B. Request for a New Hearing
¶8 We may not consider Farrar’s challenge to the Panel’s denial of
his request for a new hearing. Under section 8-74-107(2), we may
only review “final decision[s]” from the Panel. “Final decisions”
grant or deny benefits or penalties. Ortiz v. Indus. Claim Appeals
Off., 81 P.3d 1110, 1111 (Colo. App. 2003). Because the denial did
not grant or deny benefits, it is not a final decision within section
8-74-107’s meaning, and thus we cannot review it. § 8-74-107(2).
However, we note that Farrar does not claim that there is any
evidence or explanation in addition to his written statement and
email that he would have presented had he been present at the
hearing.
3 C. Disqualification
¶9 Section 8-73-108(5)(e)(XX) disqualifies a claimant from
receiving benefits if his “failure to meet established job performance
or other defined standards” caused his employment separation. To
evaluate cause, the hearing officer considers the totality of the
evidence and determines the motivating factors in the employee’s
separation. Eckart v. Indus. Claim Appeals Off., 775 P.2d 97, 99
(Colo. App. 1989). “All that is required to establish a
disqualification pursuant to § 8–73–108(5)(e)(XX) is that claimant
did not do the job for which [they were] hired and which [they] knew
was expected of [them].” Pabst v.

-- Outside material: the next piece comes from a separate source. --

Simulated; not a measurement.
{"material": "R3m NiS(11-20) on Fm-3m MgO(100)", "family": "metals on semiconductors and insulators", "design": {"substrate": "MgO", "film": "NiS", "fit": 1}, "method": "One abrupt interface between two stoichiometric slabs in vacuum, at 0 K, with the film strained to the substrate. Indices are on the axes of each space group's standard setting. Each crystal was relaxed beforehand in r²SCAN+rVV10 in VASP. The learned potential PET-MAD ranked its faces and endings, and with D3 chose the arrangement, and but for magnetic metals and some other magnets set the film's thinning and inner displacements and each slab's far face, which DFT holds as they are. r²SCAN+rVV10 in our DFT code (PAW, 480 eV, dipole correction) relaxed up to 6 Å on each side of the interface, and the same atoms of each slab alone, for up to three pairs of endings. The values are those of the pair with the highest work of separation less the cost of its two cuts, which is the potential's less what the bare slabs gain in DFT. Band edges are those of the unstrained bulk crystals in HSE06, plus any spin–orbit shift from r²SCAN in VASP, lined up by the atoms' potentials in each slab's middle, and followed to the interface along any field there.", "check_against_measurements": {"summary": "The barriers were compared with published measurements on 249 pairs, whatever face was measured and with a pair's two barriers related by its measured gap, and were 0.45 eV off for electrons and 0.53 for holes (root mean square), with the largest misses on wide gaps. Their differences between two substrates under one metal beat predicting none, though for electrons only narrowly without the gaps of over 5 eV, but those between two metals on one substrate didn't: they were 0.44 eV off against 0.38, though 70% of those measured at 0.2 eV or more had the right sign. The works were compared with those of 62 pairs, mostly from liquid drops on ceramics or glass and then raised by 28% (the median by which the solid metals' calculated surface energies exceed their liquids' measured surface tensions), and were 0.76 J/m² too high on average, most of all on nitrides, SiC and diamond, and their differences were worse than predicting none (1.04 against 0.54 J/m²). The dipole is unchecked. Where two metals' barriers were calculated to differ by 0.65 eV or more, the measured difference was typically a third of that, so a ranking of metals is the calculation's, and may not hold in real contacts. The 25 electron barriers that were calculated at 0.6 eV or less, with 1.5 eV or more for holes, were 0.5 eV too low on average. About a fifth of the library was added after this comparison: most of its magnets, ordered alloys and semimetals, every crystal of over 24 atoms, and those with Pr, Nd or a noble gas. Eleven electron barriers with those metals, seven of them Cr's, were then 0.77 eV off, or 0.43 without Cr on BN, which was 2.2 eV too low. Three more were stopped unfinished.", "properties": {"electron barrier": {"bar": "missed, with an error in a change of substrate of 0.63 eV, against a bar of 0.40 and 1.31 for predicting no change", "least_change_taken_as_resolved": "0.65 eV"}, "hole barrier": {"bar": "missed, with an error in a change of substrate of 0.80 eV, against a bar of 0.40 and 1.71 for predicting no change", "least_change_taken_as_resolved": "0.8 eV"}}, "failed": {"a barrier's change between two metals on one substrate": "an error of 0.44 eV, against a bar of 0.40 and 0.38 for predicting no change", "work of separation": "an error in a change of 1.04 J/m², against a bar of 0.45 and 0.54 for predicting no change"}},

Indus. Claim Appeals Off., 833
P.2d 64, 64–65 (Colo. App. 1992).
¶ 10 The hearing officer found that TTEC discharged Farrar
because he transferred multiple calls regarding billing issues to
other agents, even though he was equipped and expected to handle
such calls.
¶ 11 Farrar argues that he did not know that TTEC expected him to
handle those calls. He states that he routinely made such transfers
over the course of six years, without receiving any corrective action
4 from his supervisors. He apologized and represented that he would
have changed his routine had he been asked to do so.

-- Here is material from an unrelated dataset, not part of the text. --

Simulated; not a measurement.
{"material": "amorphous Be₀.₈La₀.₂O₀.₆₇N₀.₂₉ on 4H-SiC", "family": "amorphous insulators on GaN and silicon carbide", "design": {"channel": "4H-SiC", "host": "Be", "guest": "La", "share": 0.2, "nitrogen": 0.3}, "what": "one periodic stack of amorphous Be₀.₈La₀.₂O₀.₆₇N₀.₂₉ and 4H-SiC(0001), with two interfaces", "formula": "Be52La13C120H24N21O52Si120", "method": "Quenched from the melt with the learned potential PET-MAD, and partly relaxed in r²SCAN with the channel's inner planes held. The barriers use this stack's line-up, HSE06 edges for the channel, and dielectric-dependent PBE0 edges for the vibrating glass. The channel is two mirrored halves, whose backs are capped with hydrogen and face each other across a gap.", "check_against_measurements": {"summary": "Barriers for holes were compared with 18 photoemission values from three groups, mostly of simple oxides on GaN. A change of insulator within one group's values was 0.63 eV off, against 1.03 eV for predicting no change, but among the metal oxides alone it was hardly better than predicting no change. Barriers for electrons failed the same check (1.6 eV off, no better than no change), and oxynitrides, the interface's own dipole and the other properties are unchecked.", "properties": {"barrier for holes": {"bar": "missed, with an error in a change of 0.63 eV, where 0.5 was allowed and predicting no change gives 1.03", "least_change_taken_as_resolved": "0.65 eV"}}, "failed": {"barrier for electrons": "an error in a change of 1.63 eV, against a bar of 0.50 and 1.60 for predicting no change"}}, "known_limit": "Against 12 measured cases on GaN and SiC, ten of this method's conduction edges were within about 0.8 eV, as often high as low. MgO's was about 3 eV too low, and that of an oxide of Al and Ti 1.5 eV too high. So a change in the barrier for electrons between insulators was no better than predicting none.", "caveats": ["By our own rule, a cell is partly crystallised if its cations' strongest Bragg peak is over half a perfect crystal's. Glassy ones have 0.15 to 0.4 of it, and some lie between.", "The hybrid's gaps of these glasses can miss those of real films by about 2 eV either way. Silica's is 9.9 eV against a measured 8.9 (Afanas'ev and Stesmans, 2000), and MgO's barriers on GaN are 2.3 eV for holes and 0.1 for electrons, against a measured 1.2 and 2.8 (Supardan and colleagues, 2019)."], "quench_ps": 14.4, "partly_crystallised": false, "strongest_bragg_peak_of_the_cations": 0.16, "barriers_ev": {"electrons": 0.745, "holes": 1.259}, "r2scan_gap_at_one_k_point_ev": 2.107, "largest_force_left_ev_angstrom": 0.155, "structure_from_learned_potential": {"lattice_angstrom": [[9.228, 5.328, 0.0], [-9.228, 5.328, 0.0], [0.0, 0.0, 44.178]], "sites_fractional": [["Si", 0.9914, 0.4983, 0.6207], ["Si", 0.1695, 0.8333, 0.621], ["Si", 0.9966, 0.0059, 0.6183], ["Si", 0.164, 0.3433, 0.6225], ["Si", 0.3356, 0.6699, 0.6214], ["Si", 0.3332, 0.1729, 0.6205], ["Si", 0.5044, 0.5084, 0.6208], ["Si", 0.6658, 0.8376, 0.6178], ["Si", 0.5037, 0.0025, 0.6199], ["Si", 0.6638, 0.3321, 0.6196], ["Si", 0.8334, 0.6779, 0.6201], ["Si", 0.8298, 0.1678, 0.6178], ["C", 0.1643, 0.6648, 0.6071], ["C", 0.3342, 0.003, 0.6075], ["C", 0.1655, 0.1731, 0.6073], ["C", 0.3346, 0.5034, 0.6068], ["C", 0.4984, 0.8352, 0.6052], ["C", 0.4997, 0.3381, 0.6061], ["C", 0.6679, 0.6724, 0.6049], ["C", 0.8314, 0.0026, 0.604], ["C", 0.6652, 0.1683, 0.6043], ["C", 0.83, 0.506, 0.6068], ["C", 0.0045, 0.8395, 0.6069], ["C", 0.9967, 0.3357, 0.6058], ["Si", 0.1662, 0.6658, 0.5638], ["Si", 0.3336, 0.0005, 0.5638], ["Si", 0.1668, 0.1685, 0.5638], ["Si", 0.3334, 0.5004, 0.5639], ["Si", 0.4994, 0.8333, 0.5629], ["Si", 0.4998, 0.3342, 0.5635], ["Si", 0.6666, 0.6671, 0.5628], ["Si", 0.8328, 0.0004, 0.5621], ["Si", 0.6662, 0.1667, 0.5625], ["Si", 0.8327, 0.5012, 0.5636], ["Si", 0.0011, 0.8341, 0.5634], ["Si", 0.9999, 0.3341, 0.5633], ["C", 0.1667, 0.5, 0.5492], ["C", 0.3333, 0.8333, 0.5492], ["C", 0.1667, 1.0, 0.5492], ["C", 0.3333, 0.3333, 0.5492], ["C", 0.5, 0.6667, 0.5492], ["C", 0.5, 0.1667, 0.5492], ["C", 0.6667, 0.5, 0.5492], ["C", 0.8333, 0.8333, 0.5492], ["C", 0.6667, 1.0, 0.5492], ["C", 0.8333, 0.3333, 0.5492], ["C", 0.0, 0.6667, 0.5492], ["C", 0.0, 0.1667, 0.5492], ["Si", 0.1667, 0.5, 0.5063], ["Si", 0.3333, 0.8333, 0.5063], ["Si", 0.1667, 1.0, 0.5063], ["Si", 0.3333, 0.3333, 0.5063], ["Si", 0.5, 0.6667, 0.5063], ["Si", 0.5, 0.1667, 0.5063], ["Si", 0.6667, 0.5, 0.5063], ["Si", 0.8333, 0.8333, 0.5063], ["Si", 0.6667, 1.0, 0.5063], ["Si", 0.8333, 0.3333, 0.5063], ["Si", 0.0, 0.6667, 0.5063], ["Si", 0.0, 0.1667, 0.5063], ["C", 0.1667, 0.6667, 0.4921], ["C", 0.3333, 0.0, 0.4921], ["C", 0.1667, 0.1667, 0.4921], ["C", 0.3333, 0.5, 0.4921], ["C", 0.5, 0.8333, 0.4921], ["C", 0.5, 0.3333, 0.4921], ["C", 0.6667, 0.6667, 0.4921], ["C", 0.8333, 0.0, 0.4921], ["C", 0.6667, 0.1667, 0.4921], ["C", 0.8333, 0.5, 0.4921], ["C", 0.0, 0.8333, 0.4921], ["C", 0.0, 0.3333, 0.4921], ["Si", 0.1667, 0.6667, 0.4493], ["Si", 0.3333, 0.0, 0.4493], ["Si", 0.1667, 0.1667, 0.4493], ["Si", 0.3333, 0.5,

¶ 12 Farrar’s former supervisor testified that TTEC tasked Farrar
with handling billing questions and trained him to do so. She
explained that after a call transferred to another agent was brought
to her attention, she “started digging a little deeper” and “listening a
little harder.” She said she found several calls that had been
transferred to another agent in the short time span she reviewed.
¶ 13 The hearing officer reasonably inferred that Farrar knew that
TTEC expected him to handle billing questions. While the hearing
officer did not explicitly make such a finding, the Panel, in affirming
the hearing officer’s decision, determined that “[t]he hearing officer
found, in substance, that the claimant transferred customer calls
even though he was aware that the employer expected him to
resolve the calls himself.” As acknowledged above, there is evidence
in the record that Farrar knew that he was expected to handle the
subject calls. We may not reweigh the evidence and substitute our
judgment for that of the hearing officer. Thus, we may not disturb
a reasonable inference supported by substantial evidence. See
5 Tilley v. Indus. Claim Appeals Off., 924 P.2d 1173, 1177 (Colo. App.
1996).
III. Disposition
¶ 14 The Panel’s order is affirmed.
CHIEF JUDGE ROMÁN and JUDGE TAUBMAN concur.